__Your goal__
Filter task. Return each line of the material that holds the string "unstrained".

__Records shown__

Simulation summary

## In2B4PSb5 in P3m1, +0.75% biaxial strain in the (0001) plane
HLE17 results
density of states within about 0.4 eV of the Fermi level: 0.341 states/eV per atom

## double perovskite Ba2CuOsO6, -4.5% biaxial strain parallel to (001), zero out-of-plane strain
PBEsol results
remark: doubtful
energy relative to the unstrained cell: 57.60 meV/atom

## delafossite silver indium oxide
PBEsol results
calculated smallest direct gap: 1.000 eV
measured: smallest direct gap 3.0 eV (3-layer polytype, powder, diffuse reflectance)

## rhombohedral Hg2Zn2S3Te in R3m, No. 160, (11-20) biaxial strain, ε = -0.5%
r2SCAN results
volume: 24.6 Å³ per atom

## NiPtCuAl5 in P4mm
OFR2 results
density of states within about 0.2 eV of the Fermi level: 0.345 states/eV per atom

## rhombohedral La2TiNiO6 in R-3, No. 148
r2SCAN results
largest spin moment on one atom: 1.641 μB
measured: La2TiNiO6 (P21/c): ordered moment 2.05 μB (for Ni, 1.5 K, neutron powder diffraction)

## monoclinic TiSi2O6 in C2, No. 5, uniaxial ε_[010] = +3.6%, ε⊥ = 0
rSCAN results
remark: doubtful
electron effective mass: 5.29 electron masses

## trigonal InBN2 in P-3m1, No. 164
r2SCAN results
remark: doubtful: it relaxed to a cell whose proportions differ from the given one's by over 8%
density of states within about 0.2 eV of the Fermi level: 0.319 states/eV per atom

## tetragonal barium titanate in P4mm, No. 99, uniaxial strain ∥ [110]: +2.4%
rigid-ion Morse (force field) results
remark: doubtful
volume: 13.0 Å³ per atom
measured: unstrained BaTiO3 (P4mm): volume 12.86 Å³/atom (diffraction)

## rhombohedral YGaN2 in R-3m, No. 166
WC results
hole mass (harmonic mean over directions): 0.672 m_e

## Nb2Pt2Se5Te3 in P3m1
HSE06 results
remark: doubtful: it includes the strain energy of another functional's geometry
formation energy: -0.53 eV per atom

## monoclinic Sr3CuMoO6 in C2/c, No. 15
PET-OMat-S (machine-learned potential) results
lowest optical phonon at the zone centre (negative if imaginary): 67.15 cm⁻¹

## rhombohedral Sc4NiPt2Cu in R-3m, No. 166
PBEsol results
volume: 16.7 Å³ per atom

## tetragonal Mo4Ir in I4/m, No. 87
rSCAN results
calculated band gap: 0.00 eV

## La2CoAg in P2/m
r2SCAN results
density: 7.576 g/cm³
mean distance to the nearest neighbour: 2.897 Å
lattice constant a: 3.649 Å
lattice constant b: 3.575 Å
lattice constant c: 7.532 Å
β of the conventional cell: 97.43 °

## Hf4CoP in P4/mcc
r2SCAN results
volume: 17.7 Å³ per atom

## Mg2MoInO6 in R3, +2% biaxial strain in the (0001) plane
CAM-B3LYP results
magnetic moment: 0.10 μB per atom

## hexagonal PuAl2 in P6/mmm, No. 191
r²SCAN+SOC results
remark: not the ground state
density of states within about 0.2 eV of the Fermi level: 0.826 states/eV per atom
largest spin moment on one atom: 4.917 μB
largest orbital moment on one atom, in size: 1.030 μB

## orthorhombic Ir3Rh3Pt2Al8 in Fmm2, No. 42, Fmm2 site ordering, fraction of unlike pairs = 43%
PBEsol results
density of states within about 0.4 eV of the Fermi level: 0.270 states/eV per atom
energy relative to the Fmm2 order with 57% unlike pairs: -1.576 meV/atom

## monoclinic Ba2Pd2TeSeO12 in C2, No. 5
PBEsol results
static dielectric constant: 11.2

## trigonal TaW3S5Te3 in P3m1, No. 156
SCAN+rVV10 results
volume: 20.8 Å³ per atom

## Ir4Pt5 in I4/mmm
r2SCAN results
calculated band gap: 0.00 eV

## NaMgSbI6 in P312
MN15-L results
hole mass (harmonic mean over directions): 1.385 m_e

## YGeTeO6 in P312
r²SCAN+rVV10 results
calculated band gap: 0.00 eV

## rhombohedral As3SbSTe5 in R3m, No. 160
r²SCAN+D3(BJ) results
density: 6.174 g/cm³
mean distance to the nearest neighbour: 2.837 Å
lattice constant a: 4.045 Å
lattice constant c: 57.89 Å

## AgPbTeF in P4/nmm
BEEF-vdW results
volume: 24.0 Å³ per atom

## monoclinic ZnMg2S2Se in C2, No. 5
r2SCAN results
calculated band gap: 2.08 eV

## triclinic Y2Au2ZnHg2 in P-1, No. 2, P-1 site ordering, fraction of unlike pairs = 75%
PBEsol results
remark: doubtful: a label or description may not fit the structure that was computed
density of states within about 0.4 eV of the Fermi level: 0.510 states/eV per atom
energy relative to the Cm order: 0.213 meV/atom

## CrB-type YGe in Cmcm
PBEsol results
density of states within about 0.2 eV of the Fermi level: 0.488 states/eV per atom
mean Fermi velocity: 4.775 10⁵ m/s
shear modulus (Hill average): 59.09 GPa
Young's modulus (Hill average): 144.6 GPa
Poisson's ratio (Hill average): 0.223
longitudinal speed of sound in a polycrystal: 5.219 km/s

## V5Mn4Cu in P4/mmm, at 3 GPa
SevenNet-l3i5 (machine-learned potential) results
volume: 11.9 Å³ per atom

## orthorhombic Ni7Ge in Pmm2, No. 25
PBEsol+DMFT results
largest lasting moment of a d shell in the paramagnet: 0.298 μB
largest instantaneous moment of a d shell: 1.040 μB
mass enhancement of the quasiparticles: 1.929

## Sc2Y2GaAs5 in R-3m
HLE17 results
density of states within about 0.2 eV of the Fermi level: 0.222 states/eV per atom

__Answer box__
energy relative to the unstrained cell: 57.60 meV/atom
measured: unstrained BaTiO3 (P4mm): volume 12.86 Å³/atom (diffraction)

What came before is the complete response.